Playboy stripping down to 4 issues per year in 2019

Playboy will become a quarterly magazine in 2019 — cutting back from its current six-issues-a-year format, the company announced.

The adult entertainment company has also unwrapped plans to open a new Playboy Club in New York.

The re-entry into the brick-and-mortar club business is the brainchild of chief executive Ben Kohn, who is trying to rebrand the empire founded by Hugh Hefner for the 21st century.

Toward that end, Kohn has hired Julie Uhrman as Playboy’s president of media, a newly created position. Uhrman joins Playboy from Lions Gate Entertainment, where she was executive vice president and general manager of over-the-top ventures.

“Julie brings with her a wealth of experience in media and digital focused business that will be integral to our efforts to meet the demands of our current subscriber base and expand the brand’s presence on new platforms,” Kohn said in a statement.

The new 14,000-square foot Playboy Club officially opens on 512 W. 42nd St. on Sept. 12, although it already hosted a Fashion Week party pre-opening last week.

The club is located on the same block as a building housing an NYPD emergency response group.
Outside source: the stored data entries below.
A fitted model's guesses (not simulated directly).

Within ML-r2SCAN+rVV10, a neutral vacancy on the Be sublattice in BeCu2S3 [Imm2] (Be-rich conditions) is found to have an unrelaxed E_form of 3.53 eV.
Within ML-DFT (r2SCAN), a neutral vacancy on the S sublattice in Sc2SiS [Cmcm] (S-rich conditions) is found to have an unrelaxed E_form of 4.55 eV.
Within ML-DFT (r2SCAN), a neutral vacancy on the Y sublattice in Ti3Y6NaSi2 [P6/mmm] (Y-rich conditions) is found to have an unrelaxed E_form of 2.33 eV.
A neutral vacancy on the Ca sublattice in SnNi2Ca [P63/mmc] (Ca-rich conditions) was studied in ML-DFT (r2SCAN), where its unrelaxed E_form equals 3.19 eV.
A neutral vacancy on the O sublattice in apatite-type barium fluoride phosphate (O-rich conditions) was studied in ML-DFT (r2SCAN), where its unrelaxed E_form equals 5.6 eV.
Within ML-DFT (r2SCAN), a neutral vacancy on the Ge sublattice in Sc5Ge3 [P63/mcm] (Ge-rich conditions) is found to have an unrelaxed E_form of 3.93 eV.
Within ML-DFT (r2SCAN), a neutral Pd vacancy in SrPd2B2 [I4/mmm] (Pd-rich) is found to have an unrelaxed E_form of 2.97 eV.
Within ML-DFT (r2SCAN), a neutral S vacancy in MgInGaS4 [P4122] (S-rich) is found to have an unrelaxed E_form of 3.53 eV.
A neutral O vacancy in BeP2O6 [P21/c] (O-rich) was studied in ML-DFT (r2SCAN), where its unrelaxed E_form equals 5.04 eV.
A neutral vacancy on the S sublattice in Ga2SeS2 [I41md] (S-rich conditions) was studied in ML-r2SCAN+rVV10, where its unrelaxed E_form equals 3.49 eV.
Within ML-DFT (r2SCAN), a neutral Ge vacancy in ZnGeN2 [I-42d] (Ge-rich) is found to have an unrelaxed E_form of 9.2 eV.
A neutral vacancy on the Pd sublattice in Ga2PdSe4 [Fd-3m] (Pd-rich conditions) was studied in ML-r2SCAN+rVV10, where its unrelaxed E_form equals 1.07 eV.
A neutral vacancy on the Ir sublattice in GaIr3 [P63/mmc] (Ir-rich conditions) was studied in ML-DFT (r2SCAN), where its unrelaxed E_form equals 1.09 eV.
Within ML-DFT (r2SCAN), a neutral vacancy on the O sublattice in Ba5Ir2O11 [C2/c] (O-rich conditions) is found to have an unrelaxed E_form of 3.36 eV.
A neutral vacancy on the Ca sublattice in La2CaO4 [P63] (Ca-rich conditions) was studied in ML-DFT (r2SCAN), where its unrelaxed E_form equals 10.1 eV.
Within ML-DFT (r2SCAN), a neutral vacancy on the Al sublattice in Al3GaN4 [Pm] (Al-rich conditions) is found to have an unrelaxed E_form of 10.1 eV.
Within ML-DFT (r2SCAN), a neutral vacancy on the Mn sublattice in MnZnY [P-62m] (Mn-rich conditions) is found to have an unrelaxed E_form of 1.18 eV.
A neutral vacancy on the Ta sublattice in CTGS (catangasite) (Ta-rich conditions) was studied in ML-DFT (r2SCAN), where its unrelaxed E_form equals 19.5 eV.
A neutral vacancy on the Ru sublattice in IrRu6Te12 [R-3] (Ru-rich conditions) was studied in ML-DFT (r2SCAN), where its unrelaxed E_form equals 1.03 eV.
A neutral vacancy on the Te sublattice in FeCoTe4 [P21/c] (Te-rich conditions) was studied in ML-DFT (r2SCAN), where its unrelaxed E_form equals 2.12 eV.
A neutral vacancy on the O sublattice in CaCTeO5 [Pbca] (O-rich conditions) was studied in ML-DFT (r2SCAN), where its unrelaxed E_form equals 3.80 eV.
Within ML-DFT (r2SCAN), a neutral vacancy on the Ba sublattice in AlPtBa [P213] (Ba-rich conditions) is found to have an unrelaxed E_form of 3.17 eV.
A neutral vacancy on the Sb sublattice in Ga4Al9Sc3Sb16 [P4/nmm] (Sb-rich conditions) was studied in ML-r2SCAN+rVV10, where its unrelaxed E_form equals 2.34 eV.
Within ML-DFT (r2SCAN), a neutral vacancy on the Cu sublattice in Ru2CuP2 [P4/nmm] (Cu-rich conditions) is found to have an unrelaxed E_form of 0.56 eV.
A fitted model's guesses for known or invented materials (not calculations)

[ML-r2SCAN] monoclinic KHfO₅As (C2/c): band gap pressure coefficient = 20 meV/GPa
[ML-r2SCAN] Y2Co3PtIn2 (P3m1): ρλ product along the best axis = 18 ×10⁻¹⁶ Ω m²
[ML-r2SCAN] orthorhombic VZn₂BiO₆ (Cmcm), neutral Zn vacancy defect, Zn-rich: net moment change = 0.0 μB
[ML-r2SCAN shifted to the HSE06 gap] monoclinic Mg₄Si₂O₇F₂ (P2₁/c): photon energy at which the direct absorption coefficient reaches 10 μm⁻¹ = 8.4 eV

Kohn has been pushing the company more aggressively into licensing in recent years — with some success. Playboy’s distinctive bunny ears are now licensed on a wide array of consumer products from coffee mugs to wallets and apparel, generating roughly $1.5 billion in retail sales in 180 countries.
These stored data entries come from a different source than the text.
{"formula": "monoclinic RbTmSeO3Cl2", "sg": "P2_1/c", "xc": "ML-r2SCAN", "valence-band hole effective mass [m₀]": 11.2}
{"formula": "TeCu4P10", "sg": "R3m", "xc": "ML-r2SCAN", "valence-band hole effective mass [m₀]": 0.57}
{"formula": "triclinic GdNa2RbF6", "sg": "P1", "xc": "ML-r2SCAN", "valence-band hole effective mass [m₀]": 33}
{"formula": "monoclinic V2K2AsPO10", "sg": "P2_1", "xc": "ML-r2SCAN+U", "valence-band hole effective mass [m₀]": 17.4}
{"formula": "trigonal La2O3", "sg": "P-3m1", "xc": "ML-r2SCAN", "valence-band hole effective mass [m₀]": 1.97}
{"formula": "orthorhombic Sc2La2C2Br3Cl", "sg": "Cmcm", "xc": "ML-r2SCAN+rVV10", "valence-band hole effective mass [m₀]": 1.25}
{"formula": "monoclinic Mg3GeO8Ac2", "sg": "C2/m", "xc": "ML-r2SCAN", "valence-band hole effective mass [m₀]": 2.22}
{"formula": "triclinic NaRb2KO12", "sg": "P-1", "xc": "ML-r2SCAN", "valence-band hole effective mass [m₀]": 7.5}
{"formula": "tetragonal Bi5Sr8Cl", "sg": "I-4", "xc": "ML-r2SCAN+rVV10", "valence-band hole effective mass [m₀]": 0.55}
{"formula": "monoclinic BeCu2SiTe3S", "sg": "Cm", "xc": "ML-r2SCAN", "valence-band hole effective mass [m₀]": 0.38}
{"formula": "orthorhombic SnFeTeS", "sg": "Pca2_1", "xc": "ML-r2SCAN", "valence-band hole effective mass [m₀]": 2.13}
{"formula": "tetragonal HInBr4", "sg": "I-4", "xc": "ML-r2SCAN+rVV10", "valence-band hole effective mass [m₀]": 2.99}
{"formula": "CaMnFe4O8", "sg": "F-43m", "xc": "ML-r2SCAN+U", "valence-band hole effective mass [m₀]": 2.39}
{"formula": "tetragonal AgZnSrRbCl6", "sg": "P-4m2", "xc": "ML-r2SCAN+rVV10", "valence-band hole effective mass [m₀]": 1.43}
{"formula": "CuFe2F8", "sg": "C2/m", "xc": "ML-r2SCAN+U+rVV10", "valence-band hole effective mass [m₀]": 10.1}
{"formula": "tetragonal ordered CdSe0.25S0.75", "sg": "I-42m", "xc": "ML-r2SCAN", "valence-band hole effective mass [m₀]": 0.90}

A fitted model's guesses for real and hypothetical materials (not calculations).

crystal, symmetry, functional, B/G
Li₄Zr₄OI₁₂, Cm, ML-r2SCAN+U+rVV10, 1.6
Pd₃Ag₇, Im3̄m, ML-r2SCAN, 3.2
MgNiSi₂O₆, C2/c, ML-r2SCAN+U, 1.7
Cr₅Sc(PO₄)₆, P1, ML-r2SCAN+U, 2.5
Sr₄Sn₃O₁₀, Cmce, ML-r2SCAN, 2.0
Y4Hf3Cu11, P4/mbm, ML-r2SCAN, 2.9
RaSbO₃, P2₁/c, ML-r2SCAN, 2.2
SrTbPd₂As₂, P3̄m1, ML-r2SCAN, 2.3
Sc₄Rh₃As, P4/mmm, ML-r2SCAN, 2.7
Mg3NiPd2, P4/mmm, ML-r2SCAN, 2.7
SnAl₂, C2/c, ML-r2SCAN, 3.2
Sc₃La₃Si₄, Amm2, ML-r2SCAN, 1.5
Y₄RhAl₁₂, Im3̄m, ML-r2SCAN, 1.3
Zr₂Ta₁₂Si₇C₉, P6₃/mmc, ML-r2SCAN, 1.9
Sc₅Au₂Sb, I4/mcm, ML-r2SCAN, 2.5
TlGaS2, C2/c, ML-r2SCAN, 2.3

{"formula": "lanthanum aluminate (LaAlO₃)", "sg": "Pnma", "xc": "ML-r²SCAN+U", "remark": "without LO-TO splitting", "highest optical phonon frequency at Γ [1/cm]": 758}
{"formula": "amorphous Ta66Lu26Si8 oxide", "xc": "ML-r²SCAN", "remark": "a learned potential made the glass", "static dielectric constant ε_0": 15}
{"formula": "Os (0001) deposited on Pt₂Si (101)", "xc": "ML-r²SCAN+rVV10", "remark": "this method failed a lab check", "work of separation W_sep [J/m^2]": 3.5}
{"formula": "Li₂CaF₄", "sg": "Cmmm", "xc": "ML-HSE06", "predicted band-gap energy [eV]": 9.5}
Hf₂Co₃Ga₄ (Fmmm, orthorhombic); ML-r2SCAN meta-GGA; predicted band gap 0.00 eV
Ge covered by In₂O₃; ML-r²SCAN with hybrid band edges (remark: a learned potential made the glass; this method failed a lab check); electron barrier -0.86 eV
(001) KNaErNbO₅ surface (P4/nmm, tetragonal), from the bulk band edges; ML-HSE06 hybrid DFT (remark: 4f levels left out); ionization potential 4.96 eV
amorphous Sb51Mg49 oxynitride with 40% N; an ML model of a learned potential; density 4.41 g/cm³
C8H7F3O6RaS (P-1); ML-r²SCAN+rVV10; formation energy -0.99 eV/atom
Zn₁₂Ga₁₂Ge₃Te₁₅Se₂ (P-1, triclinic); ML-r²SCAN and r²SCAN+rVV10; static dielectric constant 12.8
(001) Sr₉Y₆Sb₆Se₂Tc₂O₃₅ surface (C2/m, monoclinic); ML-r2SCAN meta-GGA; ionization potential 4.00 eV
Li₁₀Si₄O₁₃ (P-1, triclinic), Hᵢ center; ML-HSE06 hybrid DFT (remark: further charges may be stable); transition level above valence band (+1/0) 4.40 eV
Ga₂AsSb covered by La₀.₈Al₀.₂O₁.₂₉N₀.₁₄; ML-r²SCAN with hybrid band edges (remark: a learned potential made the glass; this method failed a lab check); electron barrier 2.27 eV
Bi2Al4Se9 (Pbam), interstitial Al, in the growth that favours it most; ML-r²SCAN with HSE06 band edges (remark: further charges may be stable); formation energy with Fermi level in mid gap 1.54 eV
AgPbZrVO₆ (R3m, rhombohedral), Oᵢ center; ML-r²SCAN with HSE06 band edges (remark: further charges may be stable); transition level above valence band (+1/0) 0.78 eV
KPS₂F₂ (Pnma, orthorhombic); ML-r2SCAN meta-GGA; electron effective mass 1.59 m_e
SrLu₃Zr₈MoW₂N₁₇ (P3, trigonal); ML-r2SCAN meta-GGA; predicted band gap 0.00 eV
Li₂SrSnTe₂Se₂ (Fmm2, orthorhombic); ML-r²SCAN+rVV10; shear modulus 15.4 GPa
La₆Co₂IrPt (R3, rhombohedral); ML-r2SCAN meta-GGA; predicted band gap 0.00 eV
largely disordered HfY on a HfO₂ substrate, with 2 O/nm² at the interface; ML-r2SCAN meta-GGA (remark: a learned potential made the glass); unrelaxed work of separation 4.22 J/m²
ML GeS supported on As(01-12); ML-r²SCAN+rVV10 with HSE06 band edges (remark: this method failed a lab check); electron barrier 1.30 eV
indium-tellurium-selenium glass (30 at.% In, 25 at.% Te and 45 at.% Se); ML-r²SCAN+rVV10 (remark: a learned potential made the glass); density 5.53 g/cm³
Y₃Ge₅ on a c-BN(001) substrate; ML-r²SCAN with HSE06 band edges (remark: this method failed a lab check); electron barrier 3.54 eV
SeO (P1); ML-r²SCAN+rVV10; predicted band gap 1.11 eV
Sn7GeO16 (Immm), interstitial H; ML-r²SCAN with HSE06 band edges (remark: further charges may be stable); transition level above valence band (+1/0) 2.81 eV
CaScIn₄Rh₁₁Au₆ (Immm, orthorhombic); ML-r2SCAN meta-GGA; predicted band gap 0.00 eV
ScPt(110) [Pm-3m]/GdNbO₄(010) [C2/c]; ML-r²SCAN+rVV10 with HSE06 band edges (remark: this method failed a lab check; 4f levels left out); electron barrier 0.62 eV
Mg₅Sc₆Ti₈Al₂Sn₂ (I4₁/a, tetragonal); ML-r2SCAN meta-GGA; formation energy -0.20 eV/atom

Crystal  Space group  Theory  Remark  Result
C2 Ga19 Ge3 Sr6  I4̄2m  ML-DFT (r2SCAN)  -  predicted band gap 0.00 eV
Mg5Te2Se2S  P41  ML-DFT (r2SCAN)  -  mean κ_lat at 300 K with no phonon–isotope scattering (r2SCAN phonon BTE) 6.6 W/(m K)
amorphous Si₀.₆₄Ta₀.₃₆O₀.₉₃₆N₀.₈₃  -  ML-r²SCAN+rVV10  a learned potential made the glass  Young's modulus 135 GPa
crystalline Hf3YN4 on amorphous HfSiO4 with 4.5 O/nm² between them  -  ML-DFT (r2SCAN)  a learned potential made the glass  rigid work of separation 3.63 J/m^2
Lu1 O1  Fddd  ML-r²SCAN+rVV10  -  incompressibility 110 GPa
interface of Ba₀.₅Pb₀.₅ZrO₃ with SrZr₀.₅Ge₀.₅O₃, coherently strained to (001)-oriented Ca₀.₅Pb₀.₅SnO₃  -  an ML model of a dielectric-dependent hybrid+SOC  this method failed a lab check  VBM of the first layer relative to the second layer 0.97 eV
Mn2 Sr3 Zn4  C2/m  ML-DFT (r2SCAN)  -  G-modulus 17.7 GPa
Cu3In2GaO6  C2/m  ML-r²SCAN+U  -  ΔE_f -1.46 eV per atom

According to ML-r²SCAN+rVV10 with HSE06 band edges, bixbyite-type scandium oxide (110) covered by iron (110) has a Φ_Bn of 1.91 eV.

| Compound | Symmetry | Case | Functional | Remark | Result |
|---|---|---|---|---|---|
| Al2O3–HfO2–Ta2O5 glass (61.5 mol% Al2O3, 29.1 mol% HfO2, 9.4 mol% Ta2O5) | - | - | ML-r2SCAN with HSE06's shift | a learned potential made the glass; this method failed a lab check | predicted optical band gap Eg from the Tauc plot 5.22 eV |
| Hf | P63/mmc | dilute Mg solute | ML-r²SCAN | - | ΔH_sol (elemental solute reference) 0.38 eV |
| CsNa17Nb18O36 | Pm | - | ML-r²SCAN | - | predicted bandgap 0.47 eV |
| Ba24Zr5RuO36 | P-3 | (11-20) facet | ML-r²SCAN | - | ionization energy 2.04 eV |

Playboy Enterprises receives only a sliver of those sales as a licensing fee. The Wall Street Journal pegs the company’s annual revenues at $90 million, with media still generating about half that amount.

In July, following the death of Hefner, Kohn’s Rizvi Traverse firm bought out the remaining one-third of the company that he did not already own from the Hefner family.

Rizvi Traverse had bought about two-thirds of the company in 2011, when it helped Hefner take the company private.

“We are just returning to our roots of what Hef stood for and just contemporizing it for today,” Kohn told the WSJ of the rebranding efforts.

Kohn was never a fan of the magazine that was once the cornerstone of the empire and cut its frequency in 2018 from 10 times a year to six. Despite trimming the magazine’s frequency to four times a year in 2019, Kohn has no plans to eliminate the print edition.

Hefner’s son, Cooper Hefner, is now chief creative officer of the company. When Cooper was out of the company, he had been an outspoken critic of the late 2015 plan to banish nude photos from the magazine.

However, when then-CEO Scott Flanders exited and Cooper Hefner was brought back, he quickly reversed the “no nudes” ban.

Actress Elizabeth Elam was on the cover of the March/April 2017 issue that heralded the return to nude photography.

Before the rise of the internet and 1970s-era newsstand restrictions, Playboy was selling 5 million a copies a month. It currently sells only several hundred thousand copies per issue — and is no longer tracked by the Alliance for Audited Media.

Kohn hopes the switch to a quarterly production schedule will allow Playboy to double the amount of total pages — to 220 per issue.